Work order:
Restate the records exactly. Include all of them.

*** Extracted material ***

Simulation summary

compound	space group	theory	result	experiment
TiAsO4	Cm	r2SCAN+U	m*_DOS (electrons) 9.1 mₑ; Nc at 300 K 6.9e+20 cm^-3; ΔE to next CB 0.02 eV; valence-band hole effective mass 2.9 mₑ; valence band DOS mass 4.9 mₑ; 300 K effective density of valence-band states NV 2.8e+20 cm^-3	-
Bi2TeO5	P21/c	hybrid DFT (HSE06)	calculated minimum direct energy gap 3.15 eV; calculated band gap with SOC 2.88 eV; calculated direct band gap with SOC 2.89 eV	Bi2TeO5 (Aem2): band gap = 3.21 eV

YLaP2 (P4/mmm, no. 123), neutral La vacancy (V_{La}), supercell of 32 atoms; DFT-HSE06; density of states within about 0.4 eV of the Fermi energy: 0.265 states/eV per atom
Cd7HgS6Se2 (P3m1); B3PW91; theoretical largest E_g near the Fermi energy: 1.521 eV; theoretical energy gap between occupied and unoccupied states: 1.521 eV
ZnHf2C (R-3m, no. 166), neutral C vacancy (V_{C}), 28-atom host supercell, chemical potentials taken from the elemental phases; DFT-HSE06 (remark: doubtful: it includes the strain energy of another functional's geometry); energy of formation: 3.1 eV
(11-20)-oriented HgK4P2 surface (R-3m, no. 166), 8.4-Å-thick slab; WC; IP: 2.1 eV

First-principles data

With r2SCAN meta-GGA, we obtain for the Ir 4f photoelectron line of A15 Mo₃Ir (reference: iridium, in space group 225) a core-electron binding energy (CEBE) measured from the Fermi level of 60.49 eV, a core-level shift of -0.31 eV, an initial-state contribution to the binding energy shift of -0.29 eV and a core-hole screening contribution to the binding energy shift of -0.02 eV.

***

Exercise answer:
Simulation summary

compound	space group	theory	result	experiment
TiAsO4	Cm	r2SCAN+U	m*_DOS (electrons) 9.1 mₑ; Nc at 300 K 6.9e+20 cm^-3; ΔE to next CB 0.02 eV; valence-band hole effective mass 2.9 mₑ; valence band DOS mass 4.9 mₑ; 300 K effective density of valence-band states NV 2.8e+20 cm^-3	-
Bi2TeO5	P21/c	hybrid DFT (HSE06)	calculated minimum direct energy gap 3.15 eV; calculated band gap with SOC 2.88 eV; calculated direct band gap with SOC 2.89 eV	Bi2TeO5 (Aem2): band gap = 3.21 eV

YLaP2 (P4/mmm, no. 123), neutral La vacancy (V_{La}), supercell of 32 atoms; DFT-HSE06; density of states within about 0.4 eV of the Fermi energy: 0.265 states/eV per atom
Cd7HgS6Se2 (P3m1); B3PW91; theoretical largest E_g near the Fermi energy: 1.521 eV; theoretical energy gap between occupied and unoccupied states: 1.521 eV
ZnHf2C (R-3m, no. 166), neutral C vacancy (V_{C}), 28-atom host supercell, chemical potentials taken from the elemental phases; DFT-HSE06 (remark: doubtful: it includes the strain energy of another functional's geometry); energy of formation: 3.1 eV
(11-20)-oriented HgK4P2 surface (R-3m, no. 166), 8.4-Å-thick slab; WC; IP: 2.1 eV

First-principles data

With r2SCAN meta-GGA, we obtain for the Ir 4f photoelectron line of A15 Mo₃Ir (reference: iridium, in space group 225) a core-electron binding energy (CEBE) measured from the Fermi level of 60.49 eV, a core-level shift of -0.31 eV, an initial-state contribution to the binding energy shift of -0.29 eV and a core-hole screening contribution to the binding energy shift of -0.02 eV.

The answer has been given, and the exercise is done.